Give the listing again in full, matching it character for character.

INFORMATION PROVIDED:
====

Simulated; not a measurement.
{"formula": "NaAg2IrCl6", "space_group": "R-3", "property": "Mössbauer parameters", "of": {"nucleus": "193Ir"}, "method": {"name": "r²SCAN", "program": "our DFT code", "known_error": "In our tests its isomer shifts missed 7 measured ones by 0.12 mm/s on average, of a range of 2.5, but none was in an alloy."}, "notes": ["The parameters are for atoms at rest. They are calculated with harder PAW data than usual. Velocities are for the γ ray of 73 keV. The splitting has the sign of eQVzz, for the ground level's tabulated quadrupole moment Q of +751 mb (Stone, IAEA, INDC(NDS)-0833, 2021).", "The isomer shift is against Ir metal, from the density at the nucleus by a straight line that is fitted to the measured shifts of 7 sites. So few sites make the known error itself unsure, and five of them are complex ions, which we calculated in salts of our own choice. We have compared this nucleus's splitting with measurement in only one oxide, where they agreed.", "Spin–orbit coupling is left out, which can move the gradients at and beside Ir. In our tests it moved some heavy elements' by next to nothing, and Bi's in Bi₂Se₃ by over half.", "In our repeats, our DFT code's and VASP's largest splittings of this nucleus differed by over a quarter in 8 of 34 crystals.", "The remaining notes are on the crystal's structure and ground state.", "r²SCAN puts Cu's and Ag's filled d levels too high, so such a compound's gap is typically 1 to 2 eV too narrow, and can close."], "values": {"sites": {"Ir": {"isomer_shift_mm_per_s": -2.0}}}, "structure": {"cell": {"a": 6.692, "c": 17.795}, "sites": [["Na", "3a", 0, 0, 0], ["Ag", "6c", 0, 0, 0.2013], ["Ir", "3b", 0, 0, 0.5], ["Cl", "18f", 0.0239, 0.3001, 0.5756]], "relaxed_in": "r²SCAN", "starting_structure": "a calculated one from the Alexandria database"}, "ground_state": {"method": "r²SCAN", "program": "our DFT code", "energy_above_hull_meV_per_atom": 22, "magnetic_order": "none"}, "notes_on_the_results": {"notes": ["By Löwdin's projections, Ir's d orbitals hold 7.63 electrons, and dxy + dx²−y² − (dxz + dyz)/2 − dz² is −0.01, with z along the axis of Vzz. These counts move charge from anions to cations, so they compare only between sites with like neighbours, and to about 0.03 electron. A positive imbalance makes Vzz more positive, but uneven p orbitals, which aren't counted, often outweigh it."]}, "run_times": {"this_property": ["Our DFT code, r²SCAN single point with electric field gradients (10 atoms, 6×6×6 k-mesh, 800 eV cutoff): 49 s on 4 vCPUs (Intel Xeon).", "Our DFT code, r²SCAN single point (10 atoms, 6×6×6 k-mesh): 18 s on 4 vCPUs (Intel Xeon).", "Together these used 4.5 vCPU-minutes."]}}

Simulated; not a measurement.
{"formula": "La5AuSe8", "space_group": "I-4", "property": "Bader charges", "method": {"name": "r²SCAN+rVV10, with Bader's analysis of the density", "program": "our DFT code", "known_error": "In our tests on over 100 crystals, our DFT code's and VASP's mean charges of an element differed by 0.01 e in the median, and by about 0.3 e at most, in perchlorates, where our DFT code's match a calculation with all the electrons."}, "notes": ["Sites are numbered by element in the order of the structure's list, and are given only where an element's atoms differ by 0.05 e or more.", "A Bader charge is not an oxidation state: in a salt it's usually smaller, and in an alloy it also counts how the atoms share the space.", "Our own script averages the atoms' charges, and gives any maximum of the density on a bond between two like atoms of a non-metal or metalloid to those atoms.", "The values leave out spin–orbit coupling."], "caution": "The crystal's structure or ground state is in some doubt; see the notes after the results.", "values": {"mean_charges_e": {"La": 1.82, "Au": 0.13, "Se": -1.15}, "charges_of_unlike_sites_e": {"Se1": -1.11, "Se2": -1.2}, "mean_basin_volumes_Å3": {"La": 21.3, "Au": 24.2, "Se": 29.6}}, "structure": {"cell": {"a": 8.951, "c": 9.176}, "sites": [["La", "2a", 0, 0, 0], ["La", "8g", 0.1308, 0.251, 0.6148], ["Au", "2c", 0, 0.5, 0.25], ["Se", "8g", 0.0632, 0.1876, 0.2927], ["Se", "8g", 0.0802, 0.3169, 0.9303]], "relaxed_in": "r²SCAN+rVV10", "starting_structure": "a calculated one from the Alexandria database"}, "ground_state": {"method": "r²SCAN+rVV10", "program": "our DFT code", "energy_above_hull_meV_per_atom": 87, "magnetic_order": "none"}, "notes_on_the_results": {"notes": ["The remaining notes are on the crystal's structure and ground state.", "At its size, the gap in r²SCAN+rVV10 is typically 20 to 40% too narrow, by our tests, and can be under half the real one."]}, "run_times": {"this_property": ["Our DFT code, r²SCAN+rVV10 single point with Bader charges (14 atoms, 108 k-points): 37 s on 4 vCPUs (AMD EPYC)."]}}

====

RESULT BELOW:
Simulated; not a measurement.
{"formula": "NaAg2IrCl6", "space_group": "R-3", "property": "Mössbauer parameters", "of": {"nucleus": "193Ir"}, "method": {"name": "r²SCAN", "program": "our DFT code", "known_error": "In our tests its isomer shifts missed 7 measured ones by 0.12 mm/s on average, of a range of 2.5, but none was in an alloy."}, "notes": ["The parameters are for atoms at rest. They are calculated with harder PAW data than usual. Velocities are for the γ ray of 73 keV. The splitting has the sign of eQVzz, for the ground level's tabulated quadrupole moment Q of +751 mb (Stone, IAEA, INDC(NDS)-0833, 2021).", "The isomer shift is against Ir metal, from the density at the nucleus by a straight line that is fitted to the measured shifts of 7 sites. So few sites make the known error itself unsure, and five of them are complex ions, which we calculated in salts of our own choice. We have compared this nucleus's splitting with measurement in only one oxide, where they agreed.", "Spin–orbit coupling is left out, which can move the gradients at and beside Ir. In our tests it moved some heavy elements' by next to nothing, and Bi's in Bi₂Se₃ by over half.", "In our repeats, our DFT code's and VASP's largest splittings of this nucleus differed by over a quarter in 8 of 34 crystals.", "The remaining notes are on the crystal's structure and ground state.", "r²SCAN puts Cu's and Ag's filled d levels too high, so such a compound's gap is typically 1 to 2 eV too narrow, and can close."], "values": {"sites": {"Ir": {"isomer_shift_mm_per_s": -2.0}}}, "structure": {"cell": {"a": 6.692, "c": 17.795}, "sites": [["Na", "3a", 0, 0, 0], ["Ag", "6c", 0, 0, 0.2013], ["Ir", "3b", 0, 0, 0.5], ["Cl", "18f", 0.0239, 0.3001, 0.5756]], "relaxed_in": "r²SCAN", "starting_structure": "a calculated one from the Alexandria database"}, "ground_state": {"method": "r²SCAN", "program": "our DFT code", "energy_above_hull_meV_per_atom": 22, "magnetic_order": "none"}, "notes_on_the_results": {"notes": ["By Löwdin's projections, Ir's d orbitals hold 7.63 electrons, and dxy + dx²−y² − (dxz + dyz)/2 − dz² is −0.01, with z along the axis of Vzz. These counts move charge from anions to cations, so they compare only between sites with like neighbours, and to about 0.03 electron. A positive imbalance makes Vzz more positive, but uneven p orbitals, which aren't counted, often outweigh it."]}, "run_times": {"this_property": ["Our DFT code, r²SCAN single point with electric field gradients (10 atoms, 6×6×6 k-mesh, 800 eV cutoff): 49 s on 4 vCPUs (Intel Xeon).", "Our DFT code, r²SCAN single point (10 atoms, 6×6×6 k-mesh): 18 s on 4 vCPUs (Intel Xeon).", "Together these used 4.5 vCPU-minutes."]}}

Simulated; not a measurement.
{"formula": "La5AuSe8", "space_group": "I-4", "property": "Bader charges", "method": {"name": "r²SCAN+rVV10, with Bader's analysis of the density", "program": "our DFT code", "known_error": "In our tests on over 100 crystals, our DFT code's and VASP's mean charges of an element differed by 0.01 e in the median, and by about 0.3 e at most, in perchlorates, where our DFT code's match a calculation with all the electrons."}, "notes": ["Sites are numbered by element in the order of the structure's list, and are given only where an element's atoms differ by 0.05 e or more.", "A Bader charge is not an oxidation state: in a salt it's usually smaller, and in an alloy it also counts how the atoms share the space.", "Our own script averages the atoms' charges, and gives any maximum of the density on a bond between two like atoms of a non-metal or metalloid to those atoms.", "The values leave out spin–orbit coupling."], "caution": "The crystal's structure or ground state is in some doubt; see the notes after the results.", "values": {"mean_charges_e": {"La": 1.82, "Au": 0.13, "Se": -1.15}, "charges_of_unlike_sites_e": {"Se1": -1.11, "Se2": -1.2}, "mean_basin_volumes_Å3": {"La": 21.3, "Au": 24.2, "Se": 29.6}}, "structure": {"cell": {"a": 8.951, "c": 9.176}, "sites": [["La", "2a", 0, 0, 0], ["La", "8g", 0.1308, 0.251, 0.6148], ["Au", "2c", 0, 0.5, 0.25], ["Se", "8g", 0.0632, 0.1876, 0.2927], ["Se", "8g", 0.0802, 0.3169, 0.9303]], "relaxed_in": "r²SCAN+rVV10", "starting_structure": "a calculated one from the Alexandria database"}, "ground_state": {"method": "r²SCAN+rVV10", "program": "our DFT code", "energy_above_hull_meV_per_atom": 87, "magnetic_order": "none"}, "notes_on_the_results": {"notes": ["The remaining notes are on the crystal's structure and ground state.", "At its size, the gap in r²SCAN+rVV10 is typically 20 to 40% too narrow, by our tests, and can be under half the real one."]}, "run_times": {"this_property": ["Our DFT code, r²SCAN+rVV10 single point with Bader charges (14 atoms, 108 k-points): 37 s on 4 vCPUs (AMD EPYC)."]}}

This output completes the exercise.